Readers of the first issue of volume 60 of the Journal of African History will be pleased to learn that they do not need to choose between work and happiness to keep up with current historical scholarship on the African continent. As the title of Keri Lambert’s insightful article on the Cold War politics of agricultural development in Kwame Nkrumah's Ghana suggests, they can have both. Nor did children in Cote d'Ivoire need to choose between going to school and watching television, as Elisa Prosperetti demonstrates. Rather, the Ivorian state pioneered teaching through television, in a vast and ultimately unsuccessful modernizing experiment. The early ambitions of neighboring postcolonial states provide a common theme linking these two articles.

In a pair of essays on southern Africa a century earlier, deeply researched articles by Hlonipha Mokoena and Ettore Morelli demonstrate divergent approaches to the continent's past. Both contest historical paradigms and previous scholarship. Mokoena offers an incisive re-reading of a key text in which John W. Colenso relied on a nuanced understanding of Zulu law to defend Langalibalele against accusations of rebellion against the British Crown. She interrogates the nature of Colenso's authority and the motivations behind the poor reception of his argument. Morelli, on the other hand, draws on a wide body of sources, mostly those of less-than sympathetic missionaries, to offer a novel re-interpretation of forms of social subordination on the Southern African Highveld. Read together, this pair of articles suggests that debates over this period of the South African past are far from being settled.

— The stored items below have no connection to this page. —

Computed values

ZnCo4Ti3 (R-3m) was studied in DFT (r2SCAN), where its length of lattice vector a equals 4.151 Å and its cell parameter along the c axis equals 20.40 Å.
Neutral Cu at an interstitial site in RuBaSbO6 (P312) (calculated in a cell of 27 atoms) was studied in rMS-RPBEl, where its calculated largest eigenvalue gap in the neighborhood of the Fermi level equals 1.589 eV and its calculated highest occupied to lowest unoccupied eigenvalue gap equals 0.599 eV.
Within hybrid DFT (HSE06), Cr-site Fe in CrV3 (P4/mmm) (substituted fraction x = 1/8) is found to have a substitution energy of -0.73 eV.
Pt-site Au (next to 3 Ca, 4 Pt, 3 Sn and 1 Y) in Sn2Pt4YCa (P-6m2) (substituted fraction x = 1/16) was studied in DFT (PBEsol), where its substitution energy equals 0.31 eV.
Within DFT (PBEsol), the (11-20) surface of β-USi2 (P6/mmm) (10.0 Å film) is found to have a calculated band gap Eg of 0.00 eV.
S-site P (next to 1 Ta and 2 V) in VWTa2S8 (Pmm2) (substituted fraction x = 1/16) was studied in rVV10, where its D(E) averaged from about 0.4 eV below to about 0.4 eV above EF equals 0.493 states/eV per atom, its spin polarization near EF equals 2.74 %, its net spin magnetisation per cell equals 2.897 μB and its maximum atom-resolved spin moment equals 0.927 μB.
Within DFT (PBEsol), N-site C (next to 4 Sc) in ordered Sc0.5Al0.5N (R3m) (substituted fraction x = 1/16) is found to have a net spin magnetisation per cell of 1 μB and a maximum atom-resolved spin moment of 0.474 μB.
Within MS-B86bl, In3AgAu2YCa2 (Cm) is found to have a D(E) averaged from about 0.4 eV below to about 0.4 eV above EF of 0.487 states/eV per atom.
Within r²SCAN+D4+SOC, an isolated sheet of InTe (R-3m) (3 layers thick) (remark: doubtful) is found to have a conduction-band effective mass of 0.31 mₑ.
Neutral F at an interstitial site in AlGaCu2O4 (Pmma) (calculated in a cell of 32 atoms) was studied in DFT (PBEsol), where its net spin magnetisation per cell equals 1 μB and its maximum atom-resolved spin moment equals 0.279 μB.
KRb2As (Cmcm) was studied in WC, where its D(E) averaged from about 0.4 eV below to about 0.4 eV above EF equals 0.790 states/eV per atom.
Within DFT (PBEsol), a (100)-oriented Cu3TiHf surface (P4/nmm) (d_slab = 9.5 Å) is found to have a surface energy per unit area of 2.27 J/m2.
Within DFT (PBEsol), the (100) surface of YCo2P2 (P4/nmm) (7.7 Å film) is found to have a D(E) averaged from about 0.2 eV below to about 0.2 eV above EF of 0.651 states/eV per atom.
Within optB88-vdW, a (110)-oriented ZnAgAuPt surface (P4mm) (d_slab = 6.1 Å) is found to have a D(E) averaged from about 0.2 eV below to about 0.2 eV above EF of 0.381 states/eV per atom.
Sc2YLa3O6 (C2/m) was studied in DFT (PBEsol), where its D(E) averaged from about 0.4 eV below to about 0.4 eV above EF equals 0.335 states/eV per atom and its energy relative to the composition-weighted average of LaYO2 and LaScO2 in their R-3m forms equals 4.886 meV per atom.
Within DFT (LDA), Pt-site Co in Ni3PtGeSi3 (R3) (substituted fraction x = 1/4) (remark: doubtful: it includes the strain energy of another functional's geometry) is found to have a substitution energy of -0.83 eV.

Meanwhile, in a heroic effort at reconstructing a narrative from fragmentary evidence, Øystein H. Rolandsen and Nicki Kindersley deliver a compelling history of insurgency in the extreme south of what was then Sudan. The hitherto shadowy history of the war around the garrison town of Torit comes into focus through a meticulous reconstruction of scattered and previously unavailable sources. This history, in which the limits of legitimate violence continually eroded — notably in the targeting of civilians — provides a bitter book-end to the better-known postcolonial ambitions of West African states. Nonetheless, such locally grounded histories of violence merit both narration and analysis of the kind offered here.

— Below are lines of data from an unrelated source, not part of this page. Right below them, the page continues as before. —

{"formula": "gaseous Si(GeH3)Cl3⁻", "case": "doublet, anion of: trichloro(germyl)silane", "xc": "ωB97X-D3(BJ)", "θ_max(Cl–Si–Ge) [°]": 104}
{"compound": "Hf2GaN", "space_group": "R3m", "system": "at 10 GPa", "method": "PBEsol", "(ρλ)_ab [10⁻¹⁶ Ω m²]": 13.50, "c-axis resistivity–mean free path product [10⁻¹⁶ Ω m²]": 21.05}
{"compound": "trigonal N2NbTa3", "space_group": "P3m1", "method": "PBEsol", "(ρλ)_ab [10⁻¹⁶ Ω m²]": 10.95, "c-axis resistivity–mean free path product [10⁻¹⁶ Ω m²]": 9.513, "Poisson's ratio from the Hill-averaged bulk and shear moduli": 0.298, "v_L (polycrystal) [km s⁻¹]": 5.685, "aggregate shear-wave velocity V_S [km s⁻¹]": 3.048, "Debye temperature Θ_D from the average sound velocity [K]": 428.1}
{"compound": "tetragonal Au3Ni", "space_group": "P4/mmm", "method": "PBEsol", "(ρλ)_ab [10⁻¹⁶ Ω m²]": 10.05, "c-axis resistivity–mean free path product [10⁻¹⁶ Ω m²]": 10.07}
{"compound": "hexagonal AsPtSr", "space_group": "P-6m2", "method": "PBEsol", "(ρλ)_ab [10⁻¹⁶ Ω m²]": 11.50, "c-axis resistivity–mean free path product [10⁻¹⁶ Ω m²]": 36.38, "energy relative to the P63/mmc phase [meV/atom]": -4.32}
{"compound": "palladium (Pd)", "system": "uniaxial [111] strain of -1.6%", "method": "rSCAN", "(ρλ)_ab [10⁻¹⁶ Ω m²]": 4.636, "c-axis resistivity–mean free path product [10⁻¹⁶ Ω m²]": 3.867, "E_strain [meV/atom]": 2.042, "uniaxial stress (+ tensile, − compressive) [GPa]": -2.874}
{"compound": "Ti2Ge", "space_group": "I4/mmm", "method": "PBEsol", "(ρλ)_ab [10⁻¹⁶ Ω m²]": 28.87, "c-axis resistivity–mean free path product [10⁻¹⁶ Ω m²]": 14.47}
{"compound": "hexagonal AgCu", "space_group": "P63/mmc", "method": "PBEsol", "(ρλ)_ab [10⁻¹⁶ Ω m²]": 13.72, "c-axis resistivity–mean free path product [10⁻¹⁶ Ω m²]": 10.61}
{"compound": "tetragonal GaMgPt2", "space_group": "I4/mmm", "method": "r2SCAN", "(ρλ)_ab [10⁻¹⁶ Ω m²]": 20.04, "c-axis resistivity–mean free path product [10⁻¹⁶ Ω m²]": 6.734}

Work and happiness return to the fore in a rich selection of book reviews, in which work on East Africa figures prominently. Ato Quayson reviews Neil Carrier’s history of Nairobi's ‘Little Mogadishu’, while Paul Ocobock considers Kenda Mutongi’s Matatu, a study of the origins and operations of Nairobi's mini-bus transport system. Kenya's colonial history inspired Ocobock’s monograph on age and masculinity in Kenya, reviewed by Jay Straker; colonial rule also informs Julia MacArthur’s analysis of ethnic politics in western Kenya, which is evaluated by Kara Moskowitz. Farming and agricultural change in Ethiopia is the topic of Getnet Bekele’s monograph, here assessed by Habtamu Mengistie Tegegne. Other books in this section highlight Africa's global connections, including Lorelle Semley’s To Be Free and French, on which Jennifer Palmer writes, and an edited volume by Dorothy Hodgson and Judith Byfield, reviewed by Jeremy Prestholdt. These are only a few of several other insightful reviews of exciting new work in African history featured in this issue.

Book reviewing is not an exact science, and a number of processes involving authors, editors, presses, and reviewers must fall into place for a review to reach publication in a timely fashion. Various circumstances can intervene to slow or even halt that process — books do not arrive; reviewers face other demands on their time; and editors, who are not infallible, must balance the broad chronological and geographical ambit of this journal with the exigencies of publication schedules. There are, in short, many reasons why a review may take some time to reach publication. Those challenges make us all the more grateful, as editors, for the time, energy, and intellectual curiosity of book authors and their reviewers.

This issue serves as yet another testament to the continued vibrancy of the field of African history. We thank our contributors, reviewers, and readers for their commitment to innovative scholarship and to peer review.